DIYBio in the Oklahoma City Metro?

After dropping by the front door of BioCurious in Sunnyvale, CA and missing out on the opportunity to see anyone I wondered if I could get involved in someway remotely. I e-mailed Eri Gentry and asked if there was some way to be involved while outside of the Bay Area. She said that they lacked the infrastructure, but I could get involved with events that had zoom.us. Fast forward a few days in the future. I had broken down, and remembered that Amanda Harlin with okc.js had challenged me to bring tech to Oklahoma. She said that those that complain are not those that do something about it. The memory ofthe citizen scientist biotech lab, BioCurious, and the challenge that Amanda threw down made me wonder if there could be a bio-hacker space in Oklahoma. Then came the thought that around here you have to build things, just like everything else that sprouted out of the prairie. See the list of current DIYBio places: http://diybio.org/local/.

Wednesday, May 14, 2014

Introducing bshambaugh.github.io

Sometimes problems fix themselves if you walk away for awhile and reboot your computer twice.

AHEM...

I followed this glossy website (https://pages.github.com/) and then the more nerdy OTHER github website (https://help.github.com/categories/20/articles). See specifically, https://help.github.com/articles/creating-project-pages-manually.

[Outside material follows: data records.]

| Compound | Symmetry | Case | Theory | Remark | Result |
|---|---|---|---|---|---|
| Pb7Se4Te3 | Cm | Cl substituting for Se (site 2 of 4), 1 in 12 | hybrid DFT (HSE06) | - | theoretical widest gap near the Fermi level 0.777 eV; theoretical gap between filled and empty levels 0.000 eV |
| Al4Ga4N7P | Pm | substitutional germanium on the aluminum site (site 1 of 4), 1/8 substitution | DFT-PBEsol | - | substitution energy 3.04 eV |
| (110) ScSeS surface | P-1 | 11.5 Å thick film | hybrid DFT (HSE06) | - | theoretical smallest direct gap 2.277 eV |
| cobalt monosilicide (CoSi) | R-3m | - | DFT (r2SCAN) | - | density of states within about 0.4 eV of the Fermi level 0.510 states/eV per atom; spin polarisation near the Fermi level -63.81 %; shear modulus (Hill average) 86.66 GPa; Young's modulus (Hill average) 229.7 GPa; elastic constant C11 341.6 GPa; elastic constant C12 163.2 GPa |
| barium gallium selenide (Ba2GaSe) | Cmcm | (001) surface, 9.0 Å thick film | DFT (r2SCAN) | - | surface energy 0.60 J/m2 |
| copper(II) molybdate (CuMoO4) | Cmcm | (110) surface, 9.6 Å thick film | HISS | doubtful: the cells may be in different spin or electronic states, so their differences needn't come from the stated change | net magnetic moment 0.17 μB/atom |
| V-Pt-Ga compound VPtGa | I4mm | (100) surface, 9.7 Å thick film | hybrid DFT (HSE06) | - | work function 4.28 eV |
| Ca2Au4Ga3Sn | C222 | Cu substituting for Au (site 3 of 3), 1 in 12 | DFT (r2SCAN) | - | lattice constant a 6.234 Å; lattice constant b 6.286 Å; lattice constant c 10.70 Å; mean distance from the doped site to its 5 nearest neighbours 2.528 Å; change in volume per atom -1.294 % |
| cobalt silicide (Co4Si5) | P21/m | substitutional iron on the cobalt site (site 1 of 4), 1/16 substitution | DFT-PBEsol | - | density of states within about 0.4 eV of the Fermi level 0.449 states/eV per atom |
| indium bismuth telluride (InBi2Te4) | R-3m | 2D form, 1L | rVV10 | - | work function 4.95 eV |
| SnZnSSe | R3m | sheet, 1 layer | rSCAN | doubtful | electron affinity 3.92 eV |
| chromium molybdenum fluoride (CrMoF6) | R-3 | neutral molybdenum monovacancy, periodic cell with 32 atoms | GAM | - | net spin moment of the cell 18 μB; largest spin moment on one atom 3.062 μB |
| scandium gallium oxide (Sc3GaO) | Pmmm | - | hybrid DFT (HSE06) | - | density of states within about 0.4 eV of the Fermi level 0.393 states/eV per atom; shear modulus (Hill average) 31.34 GPa; Young's modulus (Hill average) 85.10 GPa; Poisson's ratio (Hill average) 0.358; longitudinal speed of sound in a polycrystal 5.702 km/s; transverse speed of sound in a polycrystal 2.685 km/s |
| BaSrLa2Cu2S6 | Amm2 | - | TPSSh | - | theoretical band gap 2.05 eV |
| Y-Sc-Ga compound Y2ScGa6 | P6/mmm | (10-10) surface, 6.3 Å thick film | HISS | - | density of states within about 0.2 eV of the Fermi level 0.518 states/eV per atom |
| Zr-Ti-Ag compound ZrTiAg | - | (100)-oriented film, t ≈ 9 Å, outermost Ag atoms replaced with Cu | hybrid DFT (HSE06) | - | theoretical band gap 0.00 eV |
| Ti-V-Pt compound TiV4Pt5 | P4/mmm | (110) surface, 5.7 Å thick film | DFT (r2SCAN) | - | work function 4.58 eV |
| tantalum niobium vanadium carbide (Ta3Nb2VC6) | P3m1 | - | DFT (r2SCAN) | - | lattice constant a 3.133 Å; lattice constant c 15.27 Å |
| Nb-W compound Nb4W3 | - | (0001)-oriented film, roughly 13 Å in thickness, a {111} face of the cubic parent, outermost tungsten substituted with vanadium | DFT (r2SCAN) | - | density of states within about 0.2 eV of the Fermi level 0.712 states/eV per atom; spin polarisation near the Fermi level 5.04 %; largest spin moment on one atom 2.035 μB |
| Ga2Cd3GeO8 | Cm | neutral gallium on the cadmium site (site 1 of 3), 28-atom supercell, elemental reference states | DFT-PBEsol | - | formation energy -1.89 eV |
| CdPbBr2I2 | C2/m | 2D form, 1L | DFT (LDA) | - | electron affinity 4.15 eV |
| indium manganese fluoride (InMnF3) | Ama2 | (100) surface, 4.1 Å thick film | DFT-PBEsol | not the ground state | largest spin moment on one atom 4.067 μB |
| Cu-In compound CuIn5 | I4/mcm | - | hybrid DFT (HSE06) | - | density of states within about 0.4 eV of the Fermi level 0.333 states/eV per atom |
| cadmium silicon diphosphide chalcopyrite | - | substitutional gold on the cadmium site, 1/10 substitution | PET-OMat-S (machine-learned potential) | - | substitution energy 0.51 eV |
| indium aluminum nitride (InAl2N3) | Imm2 | (010) surface, 14.6 Å thick film | HISS | - | theoretical smallest direct gap 3.493 eV |
| hafnium titanium nitride (HfTiN) | P3m1 | (11-20) surface, 6.2 Å thick film | DFT-PBEsol | - | work function 3.19 eV |
| MnAl | P4/mmm | Pb substituting for Al, 1 in 16 | BEEF-vdW | - | density of states within about 0.4 eV of the Fermi level 0.576 states/eV per atom; spin polarisation near the Fermi level -41.48 %; net spin moment of the cell 36.9 μB; largest spin moment on one atom 2.354 μB |
| Zr5AlPb2 | I4/mcm | - | hybrid DFT (HSE06) | - | theoretical band gap 0.00 eV |
| Ti-Ta compound TiTa5 | P21/m | substitutional tungsten on the titanium site, 1/4 substitution | PET-OMat-S (machine-learned potential) | - | substitution energy -0.31 eV |
| zinc chromium tin oxide (ZnCr2SnO6) | R3 | neutral chromium monovacancy (site 2 of 2), 40-atom supercell, elemental reference states | hybrid DFT (HSE06) | - | formation energy 8.04 eV |
| ordered Mg0.25Zn0.75Se0.25Te0.75 | R3m | neutral selenium on the tellurium site (site 3 of 3), 32-atom supercell, elemental reference states | AM05 | doubtful: it includes the strain energy of another functional's geometry | formation energy -0.64 eV |
| VWGeSi3 | Amm2 | - | DFT-PBEsol | - | density of states within about 0.4 eV of the Fermi level 0.331 states/eV per atom |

There were a number of problems with "git commit -a -m "First pages commit" but eventually they went away. Like after about an hour or more. Sorry, I should be polite. Now, no more 404s.

Sunday, May 4, 2014

Mountain View Day #1

Today was a crazy day. I met two people who were interning at Google. I ate 50 cent bananas, a 30 cent mandarin. I met a programmer who is a lisp programmer, and a met the founder of Counterparty. I also met a guy promoting solar energy, went to church, got lost near the Nasa Ames research center, walked along Steven's Creek trail, I admired the redwood trees?, saw Microsoft in Mountain View, found the Computer History Museum, found Google had offices on a street called Fairchild. I'm at Hacker Dojo right now. But I still wonder what is really important in life.